ACRIMONY

  • 28 Apr - 04 May, 2018
  • Farheen Jawaid
  • Reviews

Acrimony (also known as the producer, director and writer Tyler Perry's Acrimony) is a prime example of when the movie gets too ambitious for its own good. That burning ambition pulls Acrimony from a solid four-stars to its present rating of two stars.

Perry has never been a subtle, gentle or even a visually elegant filmmaker, but he is known for his stories and characters that draws-in his audience, despite having a fallibility for being too crude, generic or preachy. The crudeness isn’t bad when done right, which he does every so often in Why Did I Get Married? and his family-driven movies that have a wholesome tug to them.

Acrimony had the same genuine-melodrama appeal to it, but things don’t end too well for the movie, with Shah Rukh Khan’s Darr-like melt down at the climax.

The story begins with a restraining order put against Melinda (Taraji P. Henson both imploring and menacing – sometimes at the same time). She is bothering her ex-husband Robert (Lyriq Bent) and his new lady-love (Crystle Stewart). To cope with her anger issues, the court orders Melinda to get counselling. It is here that the word “Acrimony” is explained with it synonyms. It is one of the few words that sprout through the movie, dividing the story into chapter that relate to Melinda’s emotion.

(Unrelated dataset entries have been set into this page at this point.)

| formula | functional | remark | density [g/cm³] |
|---|---|---|---|
| amorphous W0.56Ni0.26Ti0.09Al0.09 | ML-r²SCAN | a learned potential made the glass | 14.27 |
| amorphous Si59B41 oxynitride with 62% N | ML-r²SCAN+rVV10 | a learned potential made the glass | 2.49 |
Q: What does ML-DFT-r2SCAN give for titanium niobium oxide (TiNbO4) in Cmmm?
A: The SOC-corrected formation energy is -3.07 eV per atom.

* PbSnO3/YScO3 heterojunction, pseudomorphic on La0.5Bi0.5Al0.5Sc0.5O3(001): an ML model of a dielectric-dependent hybrid with spin–orbit coupling (remark: this method failed a lab check) hole barrier from the first layer into the second 0.57 eV
* a-GeSiS (atomic ratio Ge:Si:S = 24:23:53): an ML model of a learned potential density 2.34 g/cm³
* Sn3GeTe2S13 (R32, No. 155), 300 K: ML-r2SCAN+rVV10 isotopically pure lattice thermal conductivity 1.60 W/(m K)
* CaBi2 on Ge(110): ML-r2SCAN interface energy 0.19 J/m²
* two-layer Nb2PtO6 slab: ML-r2SCAN+rVV10 (remark: this method failed a lab check) work of separation 0.458 J/m²
* KPN2 (I-42d, No. 122): ML-r2SCAN electronic permittivity 3.79
* HfN(100) contact to InSe monolayer: ML-r2SCAN+rVV10 unrelaxed work of separation 2.21 J/m²
* Ca3MgSc9Al6Hg (P42/n), (100) surface: ML-r2SCAN+rVV10 work function 3.34 eV
* ordered LaGa0.5Al0.5As2 (I-4, No. 82): ML-HSE06 estimated band gap 0.48 eV
* Au4Ni (P2_13, No. 198), Ni_Au–Au_Ni double antisite, charge: 0: ML-r2SCAN energy to exchange two nearby atoms 0.29 eV
* a-GeSiTeSe (atomic ratio Ge:Si:Te:Se = 5:33:18:44): ML-r2SCAN+rVV10 (remark: a learned potential made the glass) Young's modulus 16.2 GPa
* Y7Fe2Se2 (Imm2, No. 44): ML-r2SCAN plasma frequency 1.20 eV
* Zn(0001) on top of SrF2(111): ML-r2SCAN+rVV10 with HSE06 band edges electron barrier 3.39 eV
* PbZn31O16Se16 (C2, No. 5), V_{O}^×, O-rich: ML-HSE06 formation energy 3.37 eV
* amorphous Ge30Se27Te43: ML-r2SCAN+rVV10 (remark: a learned potential made the glass) Young's modulus 19.0 GPa
* Pd(111) on top of HfC(110): ML-r2SCAN+rVV10 (remark: this method failed a lab check) work of separation 4.63 J/m²
* hexagonal BaAg5(0001)/cubic BAs(111)A contact, fit 3: ML-r2SCAN+rVV10 with HSE06 band edges (remark: this method failed a lab check) electron barrier 1.34 eV
* SrPd3P (P4mm, No. 99), (114) surface: ML-PBEsol work function 3.80 eV
* amorphous Ir73Sr20Ta7 oxide: ML-r2SCAN with HSE06's shift (remark: a learned potential made the glass; this method failed a lab check) estimated Tauc gap 3.65 eV
* IrWFeP amorphous alloy (atomic ratio Ir:W:Fe:P = 38:21:19:22): ML-r2SCAN (remark: a learned potential made the glass) formation energy -0.09 eV/atom
* MnIrSn (Cmcm), (011) surface: ML-r2SCAN work function 4.25 eV
* Ba6Ti6VO20 (P-3m1, No. 164): ML-r2SCAN+U (remark: without LO-TO splitting) highest zone-center phonon 801 cm⁻¹
* Mn2AlGe2 (Cm, No. 8): ML-PBEsol bulk modulus 152 GPa
* amorphous Zr73Ta16Nb11 oxide: ML-r2SCAN+rVV10 (remark: a learned potential made the glass) density 5.90 g/cm³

Output of a DFT surrogate:

Cu₄Ga₃In₄Pd₁₁ (space group I4/mmm, No. 139); ML-DFT (r2SCAN); bulk elastic modulus 152 GPa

Compound & Functional & Remark & Ideal work of separation (W_sep) [J m-2] \\
\hline
P-4m2 HgCdTe2(100) [zincblende (110)]/P21/c Bi2O3(010) interface & ML-r2SCAN+rVV10 & this method failed a lab check & 0.34 \\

Cu2SnS3(010)/hexagonal CdSe(11-20) heterointerface by ML-r2SCAN+rVV10 with HSE06 band edges => valence-band edge of Cu2SnS3 above that of CdSe 0.78 eV
NiFe2O4(100) [spinel (110)]/GdScO3(001) heterointerface by ML-r2SCAN+rVV10 with HSE06 band edges (remark: 4f levels left out) => valence-band edge of NiFe2O4 above that of GdScO3 1.16 eV
Fm-3m ScN(100) on F-43m GaAs(100) by ML-r2SCAN+rVV10 with HSE06 band edges => valence-band edge of ScN above that of GaAs -0.76 eV
Gd2O3(110)/NdSF(001) heterointerface by ML-r2SCAN+rVV10 with HSE06 band edges (remark: 4f levels left out) => valence-band edge of Gd2O3 above that of NdSF -1.04 eV
Cu2CdSiTe4(001)/BaAl2Te4(100) heterointerface by ML-r2SCAN+rVV10 with HSE06 band edges => valence-band edge of Cu2CdSiTe4 above that of BaAl2Te4 1.40 eV
SiC(111)B [F-43m]/BaSnO3(100) heterointerface by ML-r2SCAN+rVV10 with HSE06 band edges => valence-band edge of SiC above that of BaSnO3 1.98 eV
YScO3(100)/HfGeTe4(010) heterointerface by ML-r2SCAN+rVV10 with HSE06 band edges => valence-band edge of YScO3 above that of HfGeTe4 -2.57 eV
MgSe(100)/NaBiO3(0001) heterointerface by ML-r2SCAN+rVV10 with HSE06 band edges => valence-band edge of MgSe above that of NaBiO3 2.50 eV
rhombohedral LaAlO3(01-12)/NiBr2(0001) heterointerface by ML-r2SCAN+rVV10 with HSE06 band edges => valence-band edge of LaAlO3 above that of NiBr2 1.19 eV
LaFeO3(100)/trigonal SiO2(10-10) heterointerface, lattice match 2 by ML-r2SCAN+rVV10 with HSE06 band edges => valence-band edge of LaFeO3 above that of SiO2 2.23 eV
MgF2(100)/LaP(100) heterointerface by ML-r2SCAN+rVV10 with HSE06 band edges => valence-band edge of MgF2 above that of LaP -6.83 eV
Pnma YScO3(100) on P42/mnm SnO2(100) by ML-r2SCAN+rVV10 with HSE06 band edges => valence-band edge of YScO3 above that of SnO2 0.09 eV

We go through her life in a linear flackback, as Robert becomes her husband. We also get to know that she has two powering sisters and a sensible friend. Melinda, who is dedicated to her husband, work and family, has a jealous streak that consumes her when she once found out Robert was cheating. In brief moments like these, her pent up aggression and bitterness with life in general, explodes with the power of nuclear blast.

The movie thrives in the drama as it piles on the struggles of a working woman, her idle, dreamer husband and the realities of a struggling life – and later the divorce, unhappiness, continued sourness as Robert finds happiness and she doesn’t. Acrimony makes complete sense till this point.

However, Perry goes down a campier and slasher thriller road, in an unneeded and botched climax. If Acrimony was only kept to the drama, it would have made a better movie.